● **Task instructions**
Could you print every line from the first one of the records below through the line containing "In 0 0 0.002", with both included and nothing else?

● **Input data**
- Opening Delimiter -

Relaxed structures: La9In3N2

In La9In3N2, one In atom in 6 (site 2 of 2) was replaced by Sn or Pb. All runs used one cell of 28 atoms, in which the atoms and the lattice relaxed.

Sn substituting for In (site 2 of 2) in La9In3N2 (P-3m1), 1 in 6, relaxed in r2SCAN:
28
Lattice="7.2699 0 0 -3.6349 6.2959 0 0 0 17.7975" pbc="T T T"
In 0 0 0.011
La -1.814 3.15 0.009
La 1.814 3.15 0.009
La 0 6.292 0.009
N 0 4.197 1.534
La 0 2.152 2.937
La -1.772 5.22 2.937
La 1.771 5.22 2.937
In 3.635 2.099 2.963
Sn 0 4.197 5.935
La 1.852 1.069 5.976
La 5.418 1.069 5.976
La 3.635 4.158 5.976
N 3.635 2.099 7.354
In 0 0 8.899
La -1.816 3.149 8.881
La 1.816 3.149 8.881
La 0 6.294 8.881
N 0 4.197 10.423
La 0 2.143 11.803
La -1.779 5.224 11.803
La 1.779 5.224 11.803
In 3.635 2.099 11.864
In 0 4.197 14.833
La 1.852 1.069 14.893
La 5.418 1.069 14.893
La 3.635 4.157 14.893
N 3.635 2.099 16.256

Sn substituting for In (site 2 of 2) in La9In3N2 (P-3m1), 1 in 6, relaxed in PBEsol:
28
Lattice="7.1364 0 0 -3.5682 6.1803 0 0 0 17.4729" pbc="T T T"
In 0 0 0.012
La -1.781 3.092 0.006
La 1.781 3.092 0.006
La 0 6.177 0.006
N 0 4.12 1.525
La 0 2.104 2.89
In 3.568 2.06 2.915
La -1.746 5.128 2.89
La 1.746 5.128 2.89
Sn 0 4.12 5.826
La 1.804 1.041 5.866
La 5.333 1.041 5.866
La 3.568 4.097 5.866
N 3.568 2.06 7.189
In 0 0 8.737
La -1.781 3.092 8.717
La 1.781 3.092 8.717
La 0 6.176 8.717
N 0 4.12 10.256
La 0 2.092 11.59
La -1.756 5.134 11.59
La 1.756 5.134 11.59
In 3.568 2.06 11.653
La 1.807 1.043 14.62
La 5.33 1.043 14.62
In 0 4.12 14.56
La 3.568 4.094 14.62
N 3.568 2.06 15.936

Pb substituting for In (site 2 of 2) in La9In3N2 (P-3m1), 1 in 6, relaxed in r2SCAN:
28
Lattice="7.2768 0 0 -3.6384 6.3019 0 0 0 17.8271" pbc="T T T"
In 0 0 0.002
La -1.818 3.152 0.004
La 1.818 3.152 0.004
La 0 6.3 0.004
N 0 4.201 1.541
La 0 2.14 2.913
La -1.785 5.232 2.913
La 1.785 5.232 2.913
In 3.638 2.101 2.965
Pb 0 4.201 5.943
La 1.858 1.073 5.991
La 5.419 1.073 5.991
La 3.638 4.157 5.991
N 3.638 2.101 7.381
In 0 0 8.917
La 3.638 0.006 8.915
La 1.825 3.148 8.915
La 5.452 3.148 8.915
N 0 4.201 10.451
La 0 2.145 11.828
La -1.781 5.229 11.828
La 1.781 5.229 11.828
In 3.638 2.101 11.884
La 1.856 1.072 14.915
La 5.421 1.072 14.915
In 0 4.201 14.861
La 3.638 4.158 14.915
N 3.638 2.101 16.282

Pb substituting for In (site 2 of 2) in La9In3N2 (P-3m1), 1 in 6, relaxed in PBEsol:
28
Lattice="7.1447 0 0 -3.5723 6.1875 0 0 0 17.4968" pbc="T T T"
In 0 0 0.001
La -1.785 3.094 0
La 1.785 3.094 0
La 0 6.186 0
N 0 4.125 1.531
La 0 2.093 2.862
In 3.572 2.062 2.916
La -1.76 5.141 2.862
La 1.76 5.141 2.862
Pb 0 4.125 5.831
La 1.811 1.046 5.88
La 5.333 1.046 5.88
La 3.572 4.096 5.88
N 3.572 2.062 7.216
In 0 0 8.751
La 3.572 0.004 8.751
La 1.79 3.092 8.751
La 5.355 3.092 8.751
N 0 4.125 10.281
La 0 2.094 11.61
La -1.759 5.14 11.61
La 1.759 5.14 11.61
In 3.572 2.062 11.673
La 1.812 1.046 14.637
La 5.333 1.046 14.637
In 0 4.125 14.581
La 3.572 4.096 14.637
N 3.572 2.062 15.958
Relaxed crystal structures

KHg(CN)2I (Cmcm), relaxed in r2SCAN+rVV10:
{"group": "Cmcm", "cell": {"a": 4.394, "b": 15.983, "c": 9.54}, "sites": [["K", "4c", 0, 0.2373, 0.25], ["Hg", "4a", 0, 0, 0], ["C", "8f", 0, 0.123, 0.5563], ["N", "8f", 0, 0.1933, 0.5857], ["I", "4c", 0, 0.553, 0.25]]}

Hg2(CN)Cl (P4mm), relaxed in r2SCAN+rVV10:
{"group": "P4mm", "cell": {"a": 4.107, "c": 8.078}, "sites": [["Hg", "1a", 0, 0, 0], ["Hg", "1a", 0, 0, 0.3177], ["C", "1a", 0, 0, 0.5854], ["N", "1a", 0, 0, 0.7282], ["Cl", "1b", 0.5, 0.5, -0.0319]]}

Hg2(CN)Cl (P4/nmm), relaxed in r2SCAN+rVV10:
{"group": "P4/nmm", "origin": 1, "cell": {"a": 5.802, "c": 8.12}, "sites": [["Hg", "2c", 0, 0.5, 0.0281], ["Hg", "2c", 0, 0.5, 0.3432], ["C", "2c", 0, 0.5, 0.6114], ["N", "2c", 0, 0.5, 0.7538], ["Cl", "2a", 0, 0, 0]]}

Ag2Hg(CN)2Br2 (P4mm), relaxed in r2SCAN+rVV10:
{"group": "P4mm", "cell": {"a": 4.662, "c": 10.551}, "sites": [["Ag", "1a", 0, 0, 0.25], ["C", "1a", 0, 0, 0.4422], ["N", "1a", 0, 0, 0.5527], ["Ag", "1a", 0, 0, 0.7522], ["C", "1a", 0, 0, 0.9442], ["N", "1a", 0, 0, 0.054], ["Hg", "1b", 0.5, 0.5, 0.479], ["Br", "1b", 0.5, 0.5, 0.2485], ["Br", "1b", 0.5, 0.5, 0.709]]}

HgZn(CN)2I (Cm), relaxed in r2SCAN+rVV10:
{"group": "Cm", "cell": {"a": 14.915, "b": 7.993, "c": 8.561, "beta": 129.24}, "sites": [["Zn", "2a", 0, 0, 0], ["Zn", "2a", 0.2317, 0, 0.7574], ["C", "2a", 0.0872, 0, 0.9007], ["N", "2a", 0.1385, 0, 0.8418], ["N", "2a", 0.1275, 0, 0.4623], ["C", "2a", 0.0835, 0, 0.2928], ["C", "4b", 0.3297, 0.2008, 0.8452], ["N", "4b", 0.3931, 0.3101, 0.8945], ["I", "2a", 0.4027, 0, 0.5153], ["Hg", "2a", 0.531, 0, 0.4028], ["Hg", "2a", 0.6515, 0, 0.28], ["I", "2a", 0.7679, 0, 0.1444]]}

Hg2Zn3(CN)4Cl2 (Cm), relaxed in r2SCAN+rVV10:
{"group": "Cm", "cell": {"a": 15.521, "b": 7.281, "c": 8.261, "beta": 122.46}, "sites": [["Zn", "2a", 0, 0, 0], ["Zn", "2a", 0.2274, 0, 0.727], ["C", "2a", 0.0865, 0, 0.8904], ["N", "2a", 0.1405, 0, 0.8344], ["N", "2a", 0.1311, 0, 0.45], ["C", "2a", 0.0805, 0, 0.2847], ["C", "4b", 0.3279, 0.2062, 0.8279], ["N", "4b", 0.4009, 0.2964, 0.9029], ["Cl", "2a", 0.3779, 0, 0.5186], ["Hg", "2a", 0.4602, 0, 0.337], ["Zn", "2a", 0.5157, 0, 0.1133], ["Hg", "2a", 0.5857, 0, -0.0885], ["Cl", "2a", 0.655, 0, -0.293]]}

Hg3Zn2(CN)4Cl2 (Cm), relaxed in r2SCAN:
{"group": "Cm", "cell": {"a": 15.599, "b": 7.926, "c": 8.753, "beta": 132.62}, "sites": [["Zn", "2a", 0, 0, 0], ["Zn", "2a", 0.2294, 0, 0.7736], ["C", "2a", 0.0909, 0, 0.9151], ["N", "2a", 0.143, 0, 0.8649], ["N", "2a", 0.1165, 0, 0.4661], ["C", "2a", 0.0803, 0, 0.2992], ["C", "4b", 0.3292, 0.2015, 0.8537], ["N", "4b", 0.3928, 0.3061, 0.8916], ["Cl", "2a", 0.3895, 0, 0.5915], ["Hg", "2a", 0.4898, 0, 0.4728], ["Hg", "2a", 0.5653, 0, 0.2848], ["Hg", "2a", 0.6294, 0, 0.0776], ["Cl", "2a", 0.7099, 0, -0.078]]}

Hg2Zn3(CN)4Cl2 (Cm), relaxed in r2SCAN+rVV10:
{"group": "Cm", "cell": {"a": 15.297, "b": 7.778, "c": 8.892, "beta": 134.18}, "sites": [["Zn", "2a", 0, 0, 0], ["Zn", "2a", 0.215, 0, 0.754], ["C", "2a", 0.0885, 0, 0.9141], ["N", "2a", 0.1331, 0, 0.85], ["N", "2a", 0.0962, 0, 0.4458], ["C", "2a", 0.0694, 0, 0.288], ["C", "4b", 0.3176, 0.2027, 0.8351], ["N", "4b", 0.3854, 0.3063, 0.8761], ["Cl", "2a", 0.3589, 0, 0.5203], ["Zn", "2a", 0.5355, 0, 0.6275], ["Hg", "2a", 0.5828, 0, 0.411], ["Hg", "2a", 0.6416, 0, 0.1836], ["Cl", "2a", 0.7062, 0, -0.0313]]}

Hg2Zn3(CN)4Cl2 (C222), relaxed in r2SCAN+rVV10:
{"group": "C222", "cell": {"a": 6.998, "b": 13.886, "c": 8.907}, "sites": [["Zn", "2a", 0, 0, 0], ["Zn", "4k", 0.25, 0.25, 0.3656], ["C", "8l", 0.1289, 0.0909, 0.1414], ["N", "8l", 0.1725, 0.1471, 0.231], ["Cl", "4h", 0, 0.3131, 0.5], ["Hg", "2b", 0, 0.5, 0], ["Hg", "2d", 0, 0, 0.5]]}

Relaxed structures: WCu

Biaxial strain was applied to WCu in the (100) plane. Positive strain is tensile. The atoms and the rest of the lattice relaxed, so that the only stress is the imposed one.

WCu (P4/nmm), -1.6% biaxial strain in the (100) plane, relaxed in PBEsol (VASP):
{"group": "Pmmn", "origin": 2, "cell": {"a": 3.126, "b": 3.241, "c": 5.407}, "sites": [["Cu", "2b", 0.25, 0.75, 0.1034], ["W", "2b", 0.25, 0.75, 0.6239]]}

WCu (P4/nmm), -0.8% biaxial strain in the (100) plane, relaxed in PBEsol (VASP):
{"group": "Pmmn", "origin": 2, "cell": {"a": 3.152, "b": 3.208, "c": 5.451}, "sites": [["Cu", "2b", 0.25, 0.75, 0.1032], ["W", "2b", 0.25, 0.75, 0.6237]]}

WCu (P4/nmm), +0.8% biaxial strain in the (100) plane, relaxed in PBEsol (VASP):
{"group": "Pmmn", "origin": 2, "cell": {"a": 3.149, "b": 3.202, "c": 5.539}, "sites": [["Cu", "2b", 0.25, 0.75, 0.1029], ["W", "2b", 0.25, 0.75, 0.6228]]}

WCu (P4/nmm), +1.6% biaxial strain in the (100) plane, relaxed in PBEsol (VASP):
{"group": "Pmmn", "origin": 2, "cell": {"a": 3.12, "b": 3.228, "c": 5.583}, "sites": [["Cu", "2b", 0.25, 0.75, 0.1029], ["W", "2b", 0.25, 0.75, 0.6223]]}

WCu (P4/nmm), +1.6% biaxial strain in the (100) plane, other dimensions held, relaxed in PBEsol (VASP):
{"group": "Pmmn", "origin": 2, "cell": {"a": 3.177, "b": 3.228, "c": 5.583}, "sites": [["Cu", "2b", 0.25, 0.75, 0.1031], ["W", "2b", 0.25, 0.75, 0.6213]]}
Relaxed structures: MoSi2

Films of MoSi2 with (0001) faces were cut to different thicknesses. Each has the bulk's composition, and bare surfaces. The in-plane lattice was held at the bulk's, and all atoms relaxed.

The (0001) surface of MoSi2 (P6222), 4.4 Å film, relaxed in PBE (GPAW):
6
Lattice="4.6175 0 0 -2.3088 3.9989 0 0 0 15.2044" pbc="T T F"
Mo 2.309 0 6.542
Si 0.033 1.352 6.504
Si 2.275 2.647 6.504
Si 3.43 0.647 8.7
Mo 1.154 1.999 8.663
Si -1.121 3.352 8.7

The (0001) surface of MoSi2 (P6222), 6.6 Å film, relaxed in PBE (GPAW):
9
Lattice="4.6175 0 0 -2.3088 3.9989 0 0 0 17.4089" pbc="T T F"
Si 0.03 1.377 6.465
Si 2.279 2.622 6.465
Mo 2.309 0 6.653
Si 3.527 0.63 8.704
Mo 1.154 1.999 8.704
Si -1.218 3.369 8.704
Mo -1.154 1.999 10.756
Si 1.177 0.714 10.944
Si 1.131 3.285 10.944

The (0001) surface of MoSi2 (P6222), 8.8 Å film, relaxed in PBE (GPAW):
12
Lattice="4.6175 0 0 -2.3088 3.9989 0 0 0 19.6133" pbc="T T F"
Si 0.047 1.372 6.462
Si 2.262 2.627 6.462
Mo 2.309 0 6.654
Si 3.51 0.65 8.692
Mo 1.154 1.999 8.743
Si -1.201 3.349 8.692
Si 1.107 0.65 10.921
Mo -1.154 1.999 10.871
Si 1.201 3.349 10.921
Mo 2.309 0 12.959
Si -0.047 1.372 13.151
Si 2.356 2.627 13.151

The (0001) surface of MoSi2 (P6222), 11.0 Å film, relaxed in PBE (GPAW):
15
Lattice="4.6175 0 0 -2.3088 3.9989 0 0 0 21.8177" pbc="T T F"
Si 0.049 1.379 6.458
Si 2.26 2.62 6.458
Mo 2.309 0 6.659
Si 3.515 0.662 8.691
Mo 1.154 1.999 8.749
Si -1.206 3.337 8.691
Si 1.129 0.652 10.909
Mo -1.154 1.999 10.909
Si 1.179 3.347 10.909
Mo 2.309 0 13.068
Si -0.022 1.286 13.127
Si 2.331 2.713 13.127
Mo 1.154 1.999 15.158
Si 3.399 0.647 15.36
Si -1.09 3.351 15.36

Relaxed structures: β-Al0.25In0.25Ga1.5O3/β-Al1.5In0.25Ga0.25O3 on β-Al0.5Ga1.5O3(010)

Each layer is strained to the substrate's lattice, and an alloy is one ordered cell. In a superlattice, the layers' middles were held while the interfaces relaxed.

A superlattice of the two layers (Al25Ga24In7O84), relaxed in r2SCAN:
140
Lattice="5.761 0 0 -2.9107 11.788 0 0 0 21.3058" pbc="T T T"
Ga 4.273 0.951 0.007
In 2.94 4.041 0.04
Al -0.054 7.874 0.004
O 0.086 9.774 0.009
O 2.663 9.899 0.03
Al -1.494 10.668 0.014
O 0.095 6.001 0.054
Ga 1.265 1.745 1.538
Ga 2.895 7.142 1.527
O -1.224 7.927 1.501
O 1.282 8.054 1.497
Al 1.493 9.925 1.547
O -1.463 11.612 1.507
O 1.464 3.795 1.572
O 4.332 3.92 1.562
Ga 0.035 4.961 1.567
O 1.344 11.741 1.553
Ga 4.263 0.933 3.105
O 0.11 1.801 3.094
O 2.671 1.873 3.093
In 2.966 4.028 3.107
O 0.089 5.947 3.119
O 2.865 6.153 3.084
Ga -0.088 7.859 3.087
O 0.148 9.795 3.101
O 2.628 9.837 3.099
Ga -1.501 10.676 3.091
Ga 1.264 1.768 4.653
O 1.484 3.79 4.653
O 4.332 3.911 4.653
Ga 0.043 4.935 4.653
Ga 2.889 7.123 4.653
O -1.252 7.944 4.653
O 1.291 8.042 4.653
Al 1.491 9.917 4.653
O -1.47 11.649 4.653
O 1.357 11.732 4.653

- Closing Delimiter -

● **Expected output**
Relaxed structures: La9In3N2

In La9In3N2, one In atom in 6 (site 2 of 2) was replaced by Sn or Pb. All runs used one cell of 28 atoms, in which the atoms and the lattice relaxed.

Sn substituting for In (site 2 of 2) in La9In3N2 (P-3m1), 1 in 6, relaxed in r2SCAN:
28
Lattice="7.2699 0 0 -3.6349 6.2959 0 0 0 17.7975" pbc="T T T"
In 0 0 0.011
La -1.814 3.15 0.009
La 1.814 3.15 0.009
La 0 6.292 0.009
N 0 4.197 1.534
La 0 2.152 2.937
La -1.772 5.22 2.937
La 1.771 5.22 2.937
In 3.635 2.099 2.963
Sn 0 4.197 5.935
La 1.852 1.069 5.976
La 5.418 1.069 5.976
La 3.635 4.158 5.976
N 3.635 2.099 7.354
In 0 0 8.899
La -1.816 3.149 8.881
La 1.816 3.149 8.881
La 0 6.294 8.881
N 0 4.197 10.423
La 0 2.143 11.803
La -1.779 5.224 11.803
La 1.779 5.224 11.803
In 3.635 2.099 11.864
In 0 4.197 14.833
La 1.852 1.069 14.893
La 5.418 1.069 14.893
La 3.635 4.157 14.893
N 3.635 2.099 16.256

Sn substituting for In (site 2 of 2) in La9In3N2 (P-3m1), 1 in 6, relaxed in PBEsol:
28
Lattice="7.1364 0 0 -3.5682 6.1803 0 0 0 17.4729" pbc="T T T"
In 0 0 0.012
La -1.781 3.092 0.006
La 1.781 3.092 0.006
La 0 6.177 0.006
N 0 4.12 1.525
La 0 2.104 2.89
In 3.568 2.06 2.915
La -1.746 5.128 2.89
La 1.746 5.128 2.89
Sn 0 4.12 5.826
La 1.804 1.041 5.866
La 5.333 1.041 5.866
La 3.568 4.097 5.866
N 3.568 2.06 7.189
In 0 0 8.737
La -1.781 3.092 8.717
La 1.781 3.092 8.717
La 0 6.176 8.717
N 0 4.12 10.256
La 0 2.092 11.59
La -1.756 5.134 11.59
La 1.756 5.134 11.59
In 3.568 2.06 11.653
La 1.807 1.043 14.62
La 5.33 1.043 14.62
In 0 4.12 14.56
La 3.568 4.094 14.62
N 3.568 2.06 15.936

Pb substituting for In (site 2 of 2) in La9In3N2 (P-3m1), 1 in 6, relaxed in r2SCAN:
28
Lattice="7.2768 0 0 -3.6384 6.3019 0 0 0 17.8271" pbc="T T T"
In 0 0 0.002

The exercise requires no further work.